This is by no means Lt. Gov. Robinson’s first, or only known attack on his own community since he took office in 2020.

Already infamous for rhetorically attacking women, LGBTQ and abortion rights advocates, a 2021 video of Robinson speaking at the NC Republican Party Convention shows the Greensboro native saying today’s Blacks aren’t owed anything for their ancestors’ suffering during slavery and the civil rights movement, but rather it is they who owe America reparations for the rights that have been earned for them.

“Nobody owes you anything. It’s you. You owe because you’ve been the benefactor of freedom,” Robinson continued, adding the standard Republican rhetoric that African Americans are not hard workers.

Several weeks ago, CNN reported that Robinson “repeatedly lambasted” the ’60s Civil Rights Movement “…during interviews with a conspiracy theorist podcaster, saying “so many freedoms were lost,” and “baselessly” claiming the movement was used “to subvert free choice and where you go to school and things like that.”

Robinson also called the historic Greensboro lunch counter sit-in by Black college students to challenge racial segregation, “a ridiculous premise.”
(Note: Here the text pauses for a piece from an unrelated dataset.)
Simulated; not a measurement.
{"formula": "Ba6IrPdAg2", "space_group": "R3", "property": "Bader charges", "method": {"name": "r²SCAN, with Bader's analysis of the density", "program": "our DFT code", "known_error": "In our tests on over 100 crystals, our DFT code's and VASP's mean charges of an element differed by 0.01 e in the median, and by about 0.3 e at most, in perchlorates, where our DFT code's match a calculation with all the electrons."}, "notes": ["A Bader charge is not an oxidation state: in a salt it's usually smaller, and in an alloy it also counts how the atoms share the space.", "Our own script averages the atoms' charges, and gives any maximum of the density on a bond between two like atoms of a non-metal or metalloid to those atoms.", "Electrons between the atoms, as in an electride, count as an atom's unless the density has a maximum there.", "The values leave out spin–orbit coupling."], "structure": {"cell": {"a": 8.149, "c": 22.068}, "sites": [["Ba", "9b", 0.0043, 0.3822, 0], ["Ba", "9b", 0.0542, 0.7062, 0.8377], ["Ir", "3a", 0, 0, 0.2566], ["Pd", "3a", 0, 0, 0.7554], ["Ag", "3a", 0, 0, 0.0609], ["Ag", "3a", 0, 0, 0.5639]], "relaxed_in": "r²SCAN", "starting_structure": "a calculated one from the Alexandria database"}, "values": {"mean_charges_e": {"Ba": 1.04, "Ir": -2.0, "Pd": -1.57, "Ag": -1.34}, "mean_basin_volumes_Å3": {"Ba": 37.7, "Ir": 44.8, "Pd": 45.2, "Ag": 53.4}}, "ground_state": {"method": "r²SCAN", "program": "our DFT code", "energy_above_hull_meV_per_atom": 74, "magnetic_order": "none"}, "run_times": {"this_property": ["Our DFT code, r²SCAN single point with Bader charges (10 atoms, 6×6×6 k-mesh): 18 s on 16 vCPUs (AMD EPYC)."]}}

So, what did several North Carolina Democratic African American elected officials say about the racial rhetoric of Lt. Gov. Mark Robinson, and his views about the Civil Rights Movement reported by CNN?

“Mark Robinson is an embarrassment to North Carolina, and he should be ashamed of himself,” Democratic Senate Leader Dan Blue said.

“Mark Robinson’s claims and conspiracies are the ‘ridiculous premise’,” said Greensboro Senator Gladys Robinson. “He has a lot to learn from the courage displayed by the four North Carolina A&T students at Woolworth’s lunch counter on that February day in 1960.”

Former State Senator Floyd McKissick Jr. said, “Mark Robinson’s sentiments are so deeply disrespectful, out of touch with reality, and fail to understand the tremendous impact and gains born out of the Civil Rights Movement that opened the doors of opportunity for all regardless of race.”

“On behalf of the Legislative Black Caucus in North Carolina, we wholly condemn Mark Robinson’s comments,” said North Carolina Legislative Black Caucus Chair Rep. Kelly Alexander, Jr. “His ignorance is beyond reproach – we cannot have him represent North Carolina in the Governor’s office.”

North Carolina Democratic Party Chair Anderson Clayton issued a statement last week urging the NC Republican Party to disavow Robinson's "racist and antisemitic diatribes."

“If [the NCGOP] refuse to call out these hateful and incendiary comments," Clayton said, " they must own them as their own beliefs.”